CS 194-26 Project 4: Facial Keypoint Detection with Neural Networks

2020 Nov 01, cs194-26 (Kecheng Chen)

Part 1: Nose Tip Detection

From the IMM Face Database, 192 images are used for training and 48 images are used for validation. I used skimage.color.rgb2gray function to convert images to grayscale in range from 0 to 1. Then minus 0.5 from the image matrix to get float values from -0.5 to 0.5. Resize images to 54*70. Some images with ground truth keypoint from my dataloader are shown below. Parameters of loader are set as batch=1, shuffle=False, num_workers=1.

My neural network has 3 convolutional layers, 12-32 channels each, and 2 fully connected layers. The kernel sizes are 7x7, 5x5 and 3x3. Each convolutional layer is followed by a ReLU followed by a maxpool.
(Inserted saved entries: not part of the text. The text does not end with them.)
Simulation summary

## La4SbTe2 [I-42d], wavelength: 633, thickness: 10
PBEsol results
CIELAB red–green component: -1
yellowness (b*): -9
C*: 9
α_sol (flat surface): 48 %
visible light transmittance of a film 10 nm thick: 56 %
bandwidth of hyperbolic dispersion: 0.00 eV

DFT results

| formula | space group | system | theory | remark | result |
|---|---|---|---|---|---|
| Ti7NbN8 | R-3m | Bi substituting for Ti (site 1 of 4), 14.3% Bi | GGA-PBEsol | - | average DOS within approximately ±0.4 eV of the Fermi level 0.360 states/eV per atom |
| orthorhombic MgPtPdAu | Pmmm, no. 47 | - | GGA-PBEsol | - | average DOS within approximately ±0.4 eV of the Fermi level 0.615 states/eV per atom |
| BaAu2GaSi | P4/nmm | - | OFR2 | - | average DOS within approximately ±0.4 eV of the Fermi level 0.501 states/eV per atom |
| monoclinic ZrTi$_{6}$Sn$_{4}$ | C2/m, no. 12 | point defect Sb$_{\mathrm{Sn}}$ (12-fold site), 1-in-12 replacement | r2SCAN+SOC | - | average DOS within approximately ±0.4 eV of the Fermi level 0.959 states/eV per atom |
| tetragonal LaAuN | P4/nmm, no. 129 | neutral point defect Vac$_{\mathrm{Au}}$, 24-site supercell | GGA-PBEsol | - | average DOS within approximately ±0.4 eV of the Fermi level 0.263 states/eV per atom |
| hexagonal HfCr$_{3}$Ge$_{2}$ | P6$_{3}$/mmc, no. 194 | neutral point defect C$_{\mathrm{i}}$, 36-site supercell | GGA-PBEsol | doubtful | average DOS within approximately ±0.4 eV of the Fermi level 0.738 states/eV per atom; spin polarisation of the electronic states near the Fermi level -43.12 %; total spin moment per cell 8.087 μB; maximum local spin moment 1.317 μB |
| hexagonal Mg$_{2}$Ga | P6$_{3}$/mmc, no. 194 | point defect In$_{\mathrm{Mg}}$, 1-in-36 replacement | WC | - | average DOS within approximately ±0.4 eV of the Fermi level 0.376 states/eV per atom |
| Cr3Si-type V$_{3}$Ge | - | point defect Cu$_{\mathrm{V}}$, 1-in-24 replacement | r²SCAN | - | average DOS within approximately ±0.4 eV of the Fermi level 0.978 states/eV per atom |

Loss function is mean squared error loss. Adam algorithm is implemented. Learning rate is 1e-3. Training loop is 25 epoches.

Loss Curve

For the images shown below, first and second rows are correct and incorrect keypoint prediction results respectively. I think the reason why it fails in some cases is because there are some shifts and rotation of faces are not learned in the training. Also, there are some complexed facial expressions in the validation dataset.

Part 2: Full Facial Keypoints Detection

Resize images to 160*120. Data augmentation is done in this part. The brightness and saturation of the resized face is randomly changed. Besides, the face is randomly rotated from -15 to 15 degrees. Some images with ground truth keypoint from my dataloader are shown below.
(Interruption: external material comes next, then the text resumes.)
Computed values

Zn2Cd3SSe4 (space group Imm2, #44), +0.75% biaxial strain in the (001) plane by HSE06 -> theoretical band gap 1.82 eV
ScGaAlN3 (space group Imm2, #44), -3% biaxial strain in the (001) plane by B1WC -> theoretical smallest direct gap 2.773 eV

My neural network has 5 convolutional layers and 2 fully connected layers. The kernel sizes are from 7x7 to 3x3. Each convolutional layer is followed by a ReLU followed by a maxpool. Loss function is mean squared error loss. Adam algorithm is implemented. Learning rate is 1e-3. Training loop is 25 epoches.

I think the reason why it fails in some cases is because the number of epoches are too small for getting optimized parameters. Also the structure of network is also too simple to learn high-level features.

I randomly selected two learned filters for each conv layer.

First conv layer1

First conv layer2

Second conv layer1

Third conv layer1

Fourth conv layer1

Fifth conv layer1

Part 3: Train With Larger Dataset

The mean absolute error of my prediction (45 epoches training) is 7.12485.

The crop is resized into 224x224. Some images from dataloader is shown below, where batch_size=1, shuffle=True, num_workers=4.

At first when i did the data augment, i tried flipping images. The loss is pretty large and result is not good. I think the reason is that the left and right part of the face is somewhat different, so it would be hard to learn features of face when flipping it. ResNet18 model with pretrained parameters is used for training. In my training process, i did not separate the dataset to be training and validation dataset for me to do the hyperparameter selection. For the first layer, I changed the input channel to be 1. Ohter parameters of the first layer are kernel_size=(7, 7), stride=(2, 2), padding=(3, 3), bias=False. The output channel number is set to be 68*2=136. Bias is set to be True. Other hyperparameters are set as the default. The number of epoches is set to be 50. I showed the loss curve of the first and the last five epoches below.